* _Task to carry out_
When you reach the line with "BaIn2O4 [#139] was" in the data below, begin printing lines exactly, and stop once the line with "Formula, Space group, System, Functional, Remark, Result" has been printed.

* _Study material_
*** Begin section ***

First-principles data

Within optPBE-vdW, SnHfMoSe6 [#156] is found to have an electronic density of states near the Fermi level (within about 0.2 eV) of 0.238 states/eV per atom.
C14H24N2NiO15P4 [C2/c] (+2% biaxial strain in the (001) plane, other dimensions held) was studied in HSE06 hybrid DFT, where its net magnetization equals 0.0 Bohr magnetons per atom.
Within HSE06 hybrid DFT, Mg3Cd2HgTe6 [#8] ([100] axis strained uniaxially by +1.5%) is found to have a longest Te bond length in the first coordination shell of 2.857 Å and a mean lateral strain ε_lat of -0.501 %.
RuNi6Cu [#123] was studied in PBEsol+SOC, where its calculated band-gap energy equals 0.0 eV.
MgHg2Hf3Ti3Ag3 [#35] (+1% [010] uniaxial strain, lateral dimensions fixed) was studied in HSE06 hybrid DFT, where its electronic density of states near the Fermi level (within about 0.4 eV) equals 0.356 states/eV per atom.
Within DFT-LDA, Ga2BPAs2 [#44] ((001) in-plane biaxial strain of +3%, no out-of-plane cell relaxation) is found to have a calculated direct band gap of 0.628 eV.
Within DFT (PBEsol), La4Au3Zn [#25] is found to have a bulk modulus K of 65 GPa.
Within DFT-LDA, Cu2Ge [#189] is found to have a formation energy from the elements of 0.2 eV/atom.
BaAu3Ni2 [#191] was studied in DFT-LDA, where its electronic density of states near the Fermi level (within about 0.2 eV) equals 0.608 states/eV per atom.
CSe2 [#62] was studied in BEEF-vdW, where its formation energy from the elements equals 0.5 eV/atom.
delafossite CuAlO2 [#166] (+3% [1-100] uniaxial strain, lateral dimensions fixed) was studied in DFT (PBEsol), where its calculated direct band gap equals 2.481 eV.
Experiment gives In2Te3 (F-43m) a formation enthalpy of -47 kcal/mol, or -0.408 eV/atom (298 K). In2Te3 [Imm2] was studied in PET-MAD-S 1.6 (machine-learned potential) (remark: doubtful: it includes the strain energy of another functional's geometry), where its formation energy from the elements equals -0.5 eV/atom.
Within r2SCAN meta-GGA, ScZr5 [#8] (under 0.5 GPa pressure) is found to have an atomic volume of 23 Å3/atom.
Ga4AlBN4Sb2 [#8] was studied in vdW-DF3-opt1, where its electronic density of states near the Fermi level (within about 0.4 eV) equals 0.166 states/eV per atom.
BaIn2O4 [#139] was studied in SCAN (remark: doubtful: it includes the strain energy of another functional's geometry), where its formation energy from the elements equals -2.0 eV/atom.
Experimentally, Na4NpO5 (I4/m) has a volume of 13.10 Å³/atom (298 K, diffraction). Within DFT (PBEsol), Na4NpO5 [#87] is found to have an atomic volume of 13 Å3/atom.
Within rVV10, C2H8ZnN2O4Te2 [P21/c] (at 8 GPa) (remark: doubtful) is found to have an orientationally averaged effective hole mass (harmonic average) of 0.850 m_e.
Within r²SCAN+rVV10, NbSnPtS6 [#156] is found to have an atomic volume of 21 Å3/atom.
Within MS2, InSbS2 [#12] (remark: doubtful: it includes the strain energy of another functional's geometry) is found to have a formation energy from the elements of -0.4 eV/atom.
Within PET-OMat-S (machine-learned potential), Cr4TlGa [#129] (remark: doubtful: it relaxed to a cell whose proportions differ from the given one's by over 8%) is found to have an atomic volume of 15 Å3/atom.
Within HSE06 hybrid DFT, FeCo9Pd2 [P3m1] (on the lattice of FeCo9Ni2) (remark: doubtful: the cell isn't fully relaxed) is found to have an electronic density of states near the Fermi level (within about 0.4 eV) of 0.392 states/eV per atom, a spin polarization near the Fermi level of -43.89 % and a largest single-site spin moment (m_max) of 3.162 μ_B.
Within DFT-LDA, In2AlP3 [#12] ((001) in-plane biaxial strain of +0.75%) is found to have an electronic density of states near the Fermi level (within about 0.2 eV) of 0.323 states/eV per atom.
Within r²SCAN+D3(BJ), PbRuO3 [#11] (under 4 GPa pressure) is found to have a calculated direct band gap of 0.486 eV.
Within vdW-DF2, CuAl4Sb4Te [#8] is found to have an electronic density of states near the Fermi level (within about 0.2 eV) of 0.325 states/eV per atom.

Simulation summary

Compound	Method	Saturation magnetization [T]	Spin polarisation P(E_F) [%]
CsCl-type BiTh	r2SCAN+rVV10	0.14	-8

Computed values

Formula, Space group, System, Functional, Remark, Result
KCuO, I4/mmm, in the RbCuO lattice, mBJ, doubtful, hole mass (harmonic mean over directions) 2.004 m_e
SnSb2Te4, -, two-dimensional structure, DFT-PBE, -, hole mass (harmonic mean over directions) 0.157 m_e
InGa2BN4, P3m1, P = 12 GPa, LAK, -, hole mass (harmonic mean over directions) 0.668 m_e
Rb2MoO4, Fd-3m, -, DFT-PBE, -, hole mass (harmonic mean over directions) 3.175 m_e; shear modulus (Hill average) 18.24 GPa; Young's modulus (Hill average) 47.06 GPa; elastic constant C11 70.94 GPa; elastic constant C12 20.56 GPa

*** End section ***

* _Expected answer_
BaIn2O4 [#139] was studied in SCAN (remark: doubtful: it includes the strain energy of another functional's geometry), where its formation energy from the elements equals -2.0 eV/atom.
Experimentally, Na4NpO5 (I4/m) has a volume of 13.10 Å³/atom (298 K, diffraction). Within DFT (PBEsol), Na4NpO5 [#87] is found to have an atomic volume of 13 Å3/atom.
Within rVV10, C2H8ZnN2O4Te2 [P21/c] (at 8 GPa) (remark: doubtful) is found to have an orientationally averaged effective hole mass (harmonic average) of 0.850 m_e.
Within r²SCAN+rVV10, NbSnPtS6 [#156] is found to have an atomic volume of 21 Å3/atom.
Within MS2, InSbS2 [#12] (remark: doubtful: it includes the strain energy of another functional's geometry) is found to have a formation energy from the elements of -0.4 eV/atom.
Within PET-OMat-S (machine-learned potential), Cr4TlGa [#129] (remark: doubtful: it relaxed to a cell whose proportions differ from the given one's by over 8%) is found to have an atomic volume of 15 Å3/atom.
Within HSE06 hybrid DFT, FeCo9Pd2 [P3m1] (on the lattice of FeCo9Ni2) (remark: doubtful: the cell isn't fully relaxed) is found to have an electronic density of states near the Fermi level (within about 0.4 eV) of 0.392 states/eV per atom, a spin polarization near the Fermi level of -43.89 % and a largest single-site spin moment (m_max) of 3.162 μ_B.
Within DFT-LDA, In2AlP3 [#12] ((001) in-plane biaxial strain of +0.75%) is found to have an electronic density of states near the Fermi level (within about 0.2 eV) of 0.323 states/eV per atom.
Within r²SCAN+D3(BJ), PbRuO3 [#11] (under 4 GPa pressure) is found to have a calculated direct band gap of 0.486 eV.
Within vdW-DF2, CuAl4Sb4Te [#8] is found to have an electronic density of states near the Fermi level (within about 0.2 eV) of 0.325 states/eV per atom.

Simulation summary

Compound	Method	Saturation magnetization [T]	Spin polarisation P(E_F) [%]
CsCl-type BiTh	r2SCAN+rVV10	0.14	-8

Computed values

Formula, Space group, System, Functional, Remark, Result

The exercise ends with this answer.